Thursday, July 12, 2007
Rape : Insertion of a finger into the genital or anus of another
Republic Act 8353 (R.A. 8353) or the “Anti-Rape Act of 1997″, which amended Chapter III, Title 8 of the Revised Penal Code, expanded the definition of rape. The crime of rape now includes the insertion of the penis into another person’s mouth or anal orifice, or any other instrument or “object”, into the genital or anal orifice of another person (Paragraph 2 of Art. 266-A).
Does the INSERTION of a FINGER into the genital or anus of another qualify as RAPE through sexual assault? Let us examine how the executive and judicial departments construed paragraph 2, Art. 266-A, and what was the legislative history of the statute.
A) Executive construction
On 28 September 2000, the Department of Justice (DOJ) came out with its official interpretation of rape through sexual assault and it concluded that the insertion of a finger into a woman’s vagina is not rape under R.A. 8353 (DOJ’s Memorandum Circular No. 22).
B) Judicial Construction
1. People of the Philippines vs. Camilo Soriano (G.R. No. 142779-95, 29 August 2002) – the Supreme Court affirmed the judgment of the trial court finding appellant guilty of 12 counts of rape (insertion of his finger into the vagina of his 11-year old daughter) under paragraph 2 of Art. 266-A.

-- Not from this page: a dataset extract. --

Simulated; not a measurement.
{"formula": "MgCd7O8", "space_group": "P3m1", "property": "electric field gradients and quadrupole couplings", "method": {"name": "r²SCAN", "program": "dft", "known_error": "In our tests on 74 crystals, 83 quadrupole couplings of various elements lay typically 10% from the measured ones, and within 25% four times in five, though small ones can be far off."}, "notes": ["The gradients are for atoms at rest. Vzz is the tensor's principal value of largest size. A coupling is the size of eQVzz/h, for the isotope's tabulated quadrupole moment Q (Stone, IAEA, INDC(NDS)-0833, 2021). A site's number counts its element's sites in the structure's order.", "The remaining notes are on the crystal's structure and ground state.", "The gap of an oxide of Zn, Cd, In or tetravalent Sn in r²SCAN is often half the real one."], "structure": {"cell": {"a": 7.184, "c": 5.597}, "sites": [["Mg", "1a", 0, 0, 0], ["Cd", "1b", "1/3", "2/3", 0.4919], ["Cd", "3d", 0.5026, 0.4974, 0.9916], ["Cd", "3d", 0.8376, 0.1624, 0.498], ["O", "1a", 0, 0, 0.3512], ["O", "1b", "1/3", "2/3", 0.8873], ["O", "3d", 0.5019, 0.4981, 0.3877], ["O", "3d", 0.8464, 0.1536, 0.8947]], "relaxed_in": "r²SCAN", "starting_structure": "a calculated one, made by putting other elements into a structure from the Materials Project or the Crystallography Open Database and relaxing it with the learned potential PET-OMat"}, "values": {"sites": {"Mg": {"Vzz_1e21_V_per_m2": 0.042, "asymmetry": 0.0, "Vzz_axis": "along c (towards a neighbouring O)", "isotope": "25Mg", "quadrupole_coupling_size_MHz": 0.202, "highest_NQR_line_MHz": 0.061}, "Cd1": {"Vzz_1e21_V_per_m2": 3.43, "asymmetry": 0.0}, "Cd2": {"Vzz_1e21_V_per_m2": 3.76, "asymmetry": 0.69}, "Cd3": {"Vzz_1e21_V_per_m2": 2.09, "asymmetry": 0.4}, "O1": {"Vzz_1e21_V_per_m2": -2.64, "asymmetry": 0.0, "isotope": "17O", "quadrupole_coupling_size_MHz": 1.63, "highest_NQR_line_MHz": 0.49}, "O2": {"Vzz_1e21_V_per_m2": -0.85, "asymmetry": 0.0, "isotope": "17O", "quadrupole_coupling_size_MHz": 0.527, "highest_NQR_line_MHz": 0.158}, "O3": {"Vzz_1e21_V_per_m2": -0.61, "asymmetry": 0.45, "isotope": "17O", "quadrupole_coupling_size_MHz": 0.378, "highest_NQR_line_MHz": 0.109}, "O4": {"Vzz_1e21_V_per_m2": -1.91, "asymmetry": 0.13, "isotope": "17O", "quadrupole_coupling_size_MHz": 1.18, "highest_NQR_line_MHz": 0.353}}}, "ground_state": {"method": "r²SCAN", "program": "dft", "energy_above_hull_meV_per_atom": 89, "magnetic_order": "none"}, "run_times": {"this_property": ["r²SCAN single point with electric field gradients (16 atoms, 189 k-points): 24 s on 4 vCPUs (AMD EPYC)."]}}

2. People of the Philippines vs. Remario Palma (G.R. No. 148869-74, 11 December 2003) – the appellant is guilty of rape through sexual assault when he inserted his finger into the vagina of his victim. This is one of the significant amendments introduced by the new law, thus making the insertion of any instrument, object, or any part of the human body other than the sexual organ into the genital or anus of another person as rape and not merely acts of lasciviousness.
C) Legislative History of the Statute
There is indication from legislative history of the intention to include “finger” within the contemplation of the phrase “or any other instrument or object”. The Congressional deliberations on the bill could be of help. Here are some excerpts from Senate Deliberations dated 24 July 1996 on Senate Bill No. 950 (now RA 8353).
Senator Sotto : Mr. President, at the outset, may I state that I am in full support of this bill and its intentions. Having said that, may I now be allowed to ask few questions x x x which pertains to the consummation of the crime of rape. Section 3 (referring to the draft bill) states: The slightest contact on any part of his body other than the sexual organ or any object or instrument, or any part of the animal used by the offender with the genital or anus of the offended party under paragraphs 3 and 4 of Section 2 shall consummate the crime of rape. I’m concerned, Mr. President x x x May I know what is meant by this phrase and how it is construed x x x. (italics supplied)
Senator Shahani : Yes, Mr. President the slightest contact of any part of the body of a man with the genital or anus of a woman x x x shall consummate the crime of rape. (italics supplied)
Senator Santiago : Mr. President x x x Section 3 redefines rape as committed by any person who shall insert any part of his body other than the sexual organ or who shall introduced any object or instrument into the genital or anus of another. (italics supplied)
The interpretation of DOJ defies the very essence of common sense. It suggests that the insertion of a finger is less offensive than the insertion of other objects into the woman’s genital. The Supreme Court’s definitive construction of RA 8353 has repaired this unsound interpretation.
It is interesting to note that Sen. Kiko Pangilinan had filed Senate Bill No. 1407 on 7 July 2004 introducing amendment to paragraph 2 of Art. 266-A by inserting the phrase “or any other part of the body” immediately after the word “object”. The status of the bill as of 4 January 2007 - read on first reading and referred to Committee on Justice and Human Rights; and Youth, Women and Family Relations.
If this Bill is enacted into law, it shall definitely fortify the judicial interpretation of RA 8353 and make it totally and permanently free from unsound construction.